In noisy environments, error checking can be used to check the integrity of SPI data communication between the DACx750 and the host processor. To enable this feature, set the CRCEN bit of the Configuration Register to 1. The frame error checking scheme is based on the CRC-8-ATM (HEC) polynomial x8 + x2 + x + 1 (that is, 100000111). When error checking is enabled, the SPI frame width is 32 bits, as shown in Table 8-2. Start with the default 24-bit frame, enable frame error checking, and then switch to the 32-bit frame. The normal 24-bit SPI data are appended with an 8-bit CRC polynomial by the host processor before feeding to the device. For a register readback, the CRC polynomial is output on the SDO pins by the device as part of the 32-bit frame.

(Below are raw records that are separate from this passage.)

Au4Cu5Sn3 (space group P3m1) / DFT-LDA / electronic DOS in a window of about ±0.4 eV centered on the Fermi energy 0.254 states/eV per atom
NaNbO2S (space group P4/mmm) / GGA-PBE / CBM effective mass 0.25 mₑ
Nb2Se5 (space group I4/mmm), at 6 GPa / AM05 / electronic DOS in a window of about ±0.2 eV centered on the Fermi energy 0.730 states/eV per atom
Ba2TiNbO6 (space group P4/mmm) / GGA-PBE / electronic DOS in a window of about ±0.2 eV centered on the Fermi energy 0.207 states/eV per atom
ordered TlCl0.5Br0.5 (space group P4mm) / GGA-PBE / calculated band gap 2.05 eV
TiSiCSn (space group Pmm2) / r²SCAN / electronic DOS in a window of about ±0.2 eV centered on the Fermi energy 0.426 states/eV per atom / mean Fermi velocity ⟨vF⟩ 3.713 10⁵ m/s / spin polarization near the Fermi level -33.65 % / maximum local spin moment 1.047 μB
SrY2CoO5 (space group Immm), +2.4% biaxial strain in the (001) plane, other dimensions held / GGA-PBEsol / avg. NN distance rNN 2.199 Å / min. O–1NN distance 1.855 Å / maximum first-shell O–neighbour separation r_max 2.413 Å
LaYGa2O6 (space group P4/mmm), at 3 GPa / GGA-PBE (remark: doubtful) / reciprocal of the direction-averaged inverse hole effective mass 0.876 mₑ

Calculated properties

Within transition-state theory on rev-vdW-DF2//r2SCAN+rVV10, the reaction Ru(chd)(CO)2* + H2 → RuH(CO)2(chd·H)* (and then RuC8H10O2 leaves to the gas) on amorphous Si3N4 with 4.3 NH2 and 4.3 NH per nm², carrying the product of Ru(chd)(CO)3 → Ru(chd)(CO)2* + CO (A = 1.16 nm², P = 10 Pa) (remark: not checked against measurements; an upper limit; its edge-sharing tetrahedra may be unusually reactive; one patch of a glass that a learned potential made; the slab has a lower form) is found to have a log10 of the site-normalized net reaction rate in s⁻¹ at 150 °C, with competing channels neglected of -5.1, a log10 of the site-normalized net reaction rate in s⁻¹ at 250 °C, with competing channels neglected of -3.4, a log10 of the site-normalized net reaction rate in s⁻¹ at 350 °C, with competing channels neglected of -2.2 and a log10 of the site-normalized net reaction rate in s⁻¹ at 450 °C, with competing channels neglected of -1.4. The reaction Si-H* + SiMe3(NMe2) → Si-NMe2* + SiHMe3 (SiMe3(NMe2) = (dimethylamino)trimethylsilane) on low-cristobalite SiO2(101) carrying 4.9 Si-H moieties per nm² (A = 1.63 nm², P = 10 Pa) was studied in transition-state theory on ωB97M-V//r2SCAN+rVV10 (remark: r2SCAN+rVV10 missed its lab check on sticking probabilities), where its log10 of the site-normalized net reaction rate in s⁻¹ at 150 °C, with competing channels neglected equals -16.0, its log10 of the site-normalized net reaction rate in s⁻¹ at 250 °C, with competing channels neglected equals -13.5, its log10 of the site-normalized net reaction rate in s⁻¹ at 350 °C, with competing channels neglected equals -11.8 and its log10 of the site-normalized net reaction rate in s⁻¹ at 450 °C, with competing channels neglected equals -10.5. Within transition-state theory on r2SCAN+rVV10, the reaction RuO4 → RuO3* + O* at a full inhibitor layer of 1-hexyne (bound by BuCCH → C6H9* + ½ H2; 6.1 per nm²) on pristine Cu(111) (A = 1.48 nm², P = 10 Pa) (remark: not checked against measurements; each molecule is taken to wait as the bound ion; from a constrained structure, not a true saddle; the adsorbed precursor is ionized, so this holds only at about one per cell; the inhibitors move aside, over an unknown barrier; the rate leaves out the wait in a deeper state, so may be far too fast; the top may be a constrained point on the way into the layer; with estimated vibrations) is found to have a log10 of the site-normalized net reaction rate in s⁻¹ at 150 °C, with competing channels neglected of -1.0, a log10 of the site-normalized net reaction rate in s⁻¹ at 250 °C, with competing channels neglected of -0.2 and a log10 of the site-normalized net reaction rate in s⁻¹ at 350 °C, with competing channels neglected of 0.0. Within transition-state theory on rev-vdW-DF2//r2SCAN+rVV10, the reaction Hf(NMe2)4 → C8H23HfN4* + H* (by C-H scission; Hf(NMe2)4 = tetrakis(dimethylamido)hafnium) at a full inhibitor layer of methoxytrimethylsilane (bound by SiMe3(OMe) → SiC4H11O* + ½ H2; 2.5 per nm²) on pristine Ru(0001) (A = 1.57 nm², P = 10 Pa) (remark: not checked against measurements; assumes that the H is carried off; with estimated vibrations) is found to have a log10 of the site-normalized net reaction rate in s⁻¹ at 150 °C, with competing channels neglected of -10.8, a log10 of the site-normalized net reaction rate in s⁻¹ at 250 °C, with competing channels neglected of -10.0 and a log10 of the site-normalized net reaction rate in s⁻¹ at 350 °C, with competing channels neglected of -9.4. The reaction O-H* + Hf(MeCp)2Me(OMe) → O-Hf(MeCp)2(OMe)* + CH4 (Hf(MeCp)2Me(OMe) = methoxo(methyl)bis(methylcyclopentadienyl)hafnium) at a full inhibitor layer of acetylacetone (enol) (bound by Hacac + OH* → C5H7O2* + H2O; 3.3 per nm²), less one molecule per cell, on a-HfO2 (6.7 OH/nm²) (A = 1.19 nm², P = 10 Pa) was studied in transition-state theory on rev-vdW-DF2//r2SCAN+rVV10 (remark: not checked against measurements; an unconfirmed saddle; one patch of a glass that a learned potential made; the separated products may be too high; with estimated vibrations), where its log10 of the site-normalized net reaction rate in s⁻¹ at 150 °C, with competing channels neglected equals -19.0, its log10 of the site-normalized net reaction rate in s⁻¹ at 250 °C, with competing channels neglected equals -16.3 and its log10 of the site-normalized net reaction rate in s⁻¹ at 350 °C, with competing channels neglected equals -14.4. Within transition-state theory on rev-vdW-DF2//r2SCAN+rVV10, the reaction HfCl4 → HfCl4* (between the inhibitors) at a full inhibitor layer of butyl(dimethylamino)dimethylsilane (bound by SiMe2(nBu)(NMe2) → SiC8H20N* + ½ H2; 2.0 per nm²), less one molecule per cell, on pristine W(110) (A = 1.48 nm², P = 10 Pa) (remark: not checked against measurements; from a constrained structure, not a true saddle; the top may be a constrained point on the way into the layer; with estimated vibrations) is found to have a log10 of the site-normalized net reaction rate in s⁻¹ at 150 °C, with competing channels neglected of 2.4, a log10 of the site-normalized net reaction rate in s⁻¹ at 250 °C, with competing channels neglected of 1.8 and a log10 of the site-normalized net reaction rate in s⁻¹ at 350 °C, with competing channels neglected of 1.4. The reaction [C11H19O2]* + MoO2Cl2 → Cl* + [C11H19O2]MoO2Cl* at a full inhibitor layer of 2,2,6,6-tetramethyl-3,5-heptanedione (enol) (bound by Hthd + OH* → C11H19O2* + H2O; 1.8 per nm²), less one molecule per cell, on a-Al2O3 (7.2 OH/nm²) (A = 1.11 nm², P = 10 Pa) was studied in transition-state theory on HSE06-D3(BJ)//r2SCAN+rVV10 (remark: not checked against measurements; in the adsorbed product the ligand only bridges to the surface; one patch of a glass that a learned potential made; the product can fall back, so it assumes a further step that takes 1 s; the slab has a lower form; with estimated vibrations), where its log10 of the site-normalized net reaction rate in s⁻¹ at 250 °C, with competing channels neglected equals -6.5, its log10 of the site-normalized net reaction rate in s⁻¹ at 400 °C, with competing channels neglected equals -5.4 and its log10 of the site-normalized net reaction rate in s⁻¹ at 550 °C, with competing channels neglected equals -6.7. Within transition-state theory on r2SCAN+rVV10, the reaction MoO2Cl2 → MoO2Cl* + Cl* at a full inhibitor layer of pyrrole (bound by pyrrole → C4H4N* + ½ H2; 4.6 per nm²) on pristine Mo(110) (A = 1.54 nm², P = 10 Pa) (remark: not checked against measurements; from a constrained structure, not a true saddle; other bonds change too; the adsorbed precursor is ionized, so this holds only at about one per cell; the inhibitors move aside, over an unknown barrier; the product can fall back, so it assumes a further step that takes 1 s; the top may be a constrained point on the way into the layer; with estimated vibrations) is found to have a log10 of the site-normalized net reaction rate in s⁻¹ at 250 °C, with competing channels neglected of -1.9, a log10 of the site-normalized net reaction rate in s⁻¹ at 400 °C, with competing channels neglected of -4.7 and a log10 of the site-normalized net reaction rate in s⁻¹ at 550 °C, with competing channels neglected of -6.4. Within transition-state theory on optB88-vdW//r2SCAN+rVV10, the reaction [C2H3O2]* + TiCl4 → Cl* + [C2H3O2]TiCl3* at a full inhibitor layer of acetic acid (bound by AcOH → C2H3O2* + ½ H2; 5.6 per nm²) on bare TiN(100) (1.78 nm² cell, gas at 10 Pa) (remark: not checked against measurements; an unconfirmed saddle; the adsorbed precursor is ionized, so this holds only at about one per cell; the product can fall back, so it assumes a further step that takes 1 s; with estimated vibrations) is found to have a log10 of the site-normalized net reaction rate in s⁻¹ at 150 °C, with competing channels neglected of -10.6, a log10 of the site-normalized net reaction rate in s⁻¹ at 250 °C, with competing channels neglected of -11.3 and a log10 of the site-normalized net reaction rate in s⁻¹ at 350 °C, with competing channels neglected of -11.7. Within transition-state theory on rev-vdW-DF2//r2SCAN+rVV10, the reaction [C2H3O2]* + MoCl5 → Cl* + [C2H3O2]MoCl4* at a full inhibitor layer of acetic acid (bound by AcOH + OH* → C2H3O2* + H2O; 4.5 per nm²), less one molecule per cell, on hydroxylated m-ZrO2(-111), bridging OH coverage 4.5 nm⁻² (A = 1.33 nm², P = 10 Pa) (remark: not checked against measurements; from a constrained structure, not a true saddle; in the adsorbed product the ligand only bridges to the surface; the product can fall back, so it assumes a further step that takes 1 s; the true top may be higher; with estimated vibrations) is found to have a log10 of the site-normalized net reaction rate in s⁻¹ at 250 °C, with competing channels neglected of -5.9, a log10 of the site-normalized net reaction rate in s⁻¹ at 400 °C, with competing channels neglected of -7.7 and a log10 of the site-normalized net reaction rate in s⁻¹ at 550 °C, with competing channels neglected of -8.8.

Computed values

Q: What does PET-MAD-S 1.6 (machine-learned potential) give for BIn₃Sb₄ (P4/mmm, No. 123)?
A: The frequency of the lowest Γ-point optical mode (negative values denote imaginary frequencies) is -353.1 cm-1.

Q: What does SevenNet-0 (machine-learned potential) give for CuSi₂Sr (Cmcm, No. 63)?
A: The frequency of the lowest Γ-point optical mode (negative values denote imaginary frequencies) is 25.39 cm-1.

Task: estimate the PET-OMat-S+D3(BJ) (machine-learned potential) result for ordered Cd₀.₂₅Zn₀.₇₅Se₀.₅Te₀.₅ (Pmm2, No. 25).
Answer: frequency of the lowest Γ-point optical mode (negative values denote imaginary frequencies) 35.30 cm-1

Task: estimate the rVV10 result for CSe2 (P42/mnm) (at 1.5 GPa).
Answer: frequency of the lowest Γ-point optical mode (negative values denote imaginary frequencies) 46.33 cm-1

Q: What does rVV10 give for C5H10N2Te2 (C2/c)?
A: The frequency of the lowest Γ-point optical mode (negative values denote imaginary frequencies) is 21.27 cm-1.

Q: What does DFT-PBEsol give for NbVN2 (Pmm2)?
A: The frequency of the lowest Γ-point optical mode (negative values denote imaginary frequencies) is 263.6 cm-1.

Q: What does CHGNet 0.3.0 (machine-learned potential) give for NiIn2AlO6 (R3)?
A: The frequency of the lowest Γ-point optical mode (negative values denote imaginary frequencies) is 120.5 cm-1.

Q: What does MACE-MPA-0 (machine-learned potential) give for AgCa₂CuLa₂O₈ (Amm2, No. 38)?
A: The frequency of the lowest Γ-point optical mode (negative values denote imaginary frequencies) is -141.6 cm-1.

Q: What does rev-vdW-DF2 give for Ba2TlPCl2 (P-6m2) (-2.25% uniaxial strain along [1-100], other dimensions held)?
A: The frequency of the lowest Γ-point optical mode (negative values denote imaginary frequencies) is 26.63 cm-1.

Task: estimate the EAM (force field) result for Co₅MoTi₆ (Immm, No. 71).
Answer: frequency of the lowest Γ-point optical mode (negative values denote imaginary frequencies) 44.22 cm-1

Q: What does DFT-PBEsol give for AcFeH₆Li (P3m1, No. 156)?
A: The frequency of the lowest Γ-point optical mode (negative values denote imaginary frequencies) is 128.5 cm-1.

Q: What does DFT-PBEsol give for AgAlSe₄Si (I4̄, No. 82)?
A: The frequency of the lowest Γ-point optical mode (negative values denote imaginary frequencies) is 51.53 cm-1, the relative permittivity εr (electronic contribution, averaged over directions) is 7.586, the orientationally averaged refractive index in the long-wavelength limit is 2.754 and the birefringence (ne − no) is -0.038.

Task: estimate the PET-MAD-S 1.6 (machine-learned potential) result for Nb₂Si₄TaW₄Zr (Amm2, No. 38).
Answer: frequency of the lowest Γ-point optical mode (negative values denote imaginary frequencies) 84.13 cm-1

Q: What does MACE-MPA-0 (machine-learned potential) give for Ag₂CoNi₃ (P3m1, No. 156)?
A: The frequency of the lowest Γ-point optical mode (negative values denote imaginary frequencies) is 42.27 cm-1.

Task: estimate the hybrid DFT (HSE06) result for Co₇Mn (Im3̄m, No. 229).
Answer: frequency of the lowest Γ-point optical mode (negative values denote imaginary frequencies) 151.6 cm-1

Task: estimate the GFN1-xTB (tight binding) result for ordered AlP₀.₄As₀.₆ (I4̄m2, No. 119).
Answer: frequency of the lowest Γ-point optical mode (negative values denote imaginary frequencies) 53.68 cm-1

Table 8-2 SPI Frame with Frame Error Checking Enabled
BIT 31:BIT 8BIT 7:BIT 0
Normal SPI frame data8-bit CRC polynomial

When in CRC mode, the DACx750 calculates CRC words every 32 clocks, unconditional of when the LATCH pin toggles. The DACx750 decodes the 32-bit input frame data to compute the CRC remainder. If no error exists in the frame, the CRC remainder is zero. When the remainder is non-zero (that is, the input frame has single- or multiple-bit errors), the ALARM pin asserts low and the CRC-FLT bit of the status register is set to 1. The ALARM pin can be asserted low for any of the different conditions explained in Section 8.3.7. To reset the CRC-FLT bit to 0, either issue software reset command of 0x96, disable the frame error checking, or power down the device. In the case of a CRC error, the specific SPI frame is blocked from writing to the device.

If CRC mode is enabled on the first frame issued to the device after power up, issue a no operation, or NOOP, command to the device in order to reset the SPI clock and SPI frame alignment in the event that any transients on the SCLK line are interpreted as SCLK periods. A NOOP command can be issued to the device by simply toggling the LATCH pin without any SCLK periods.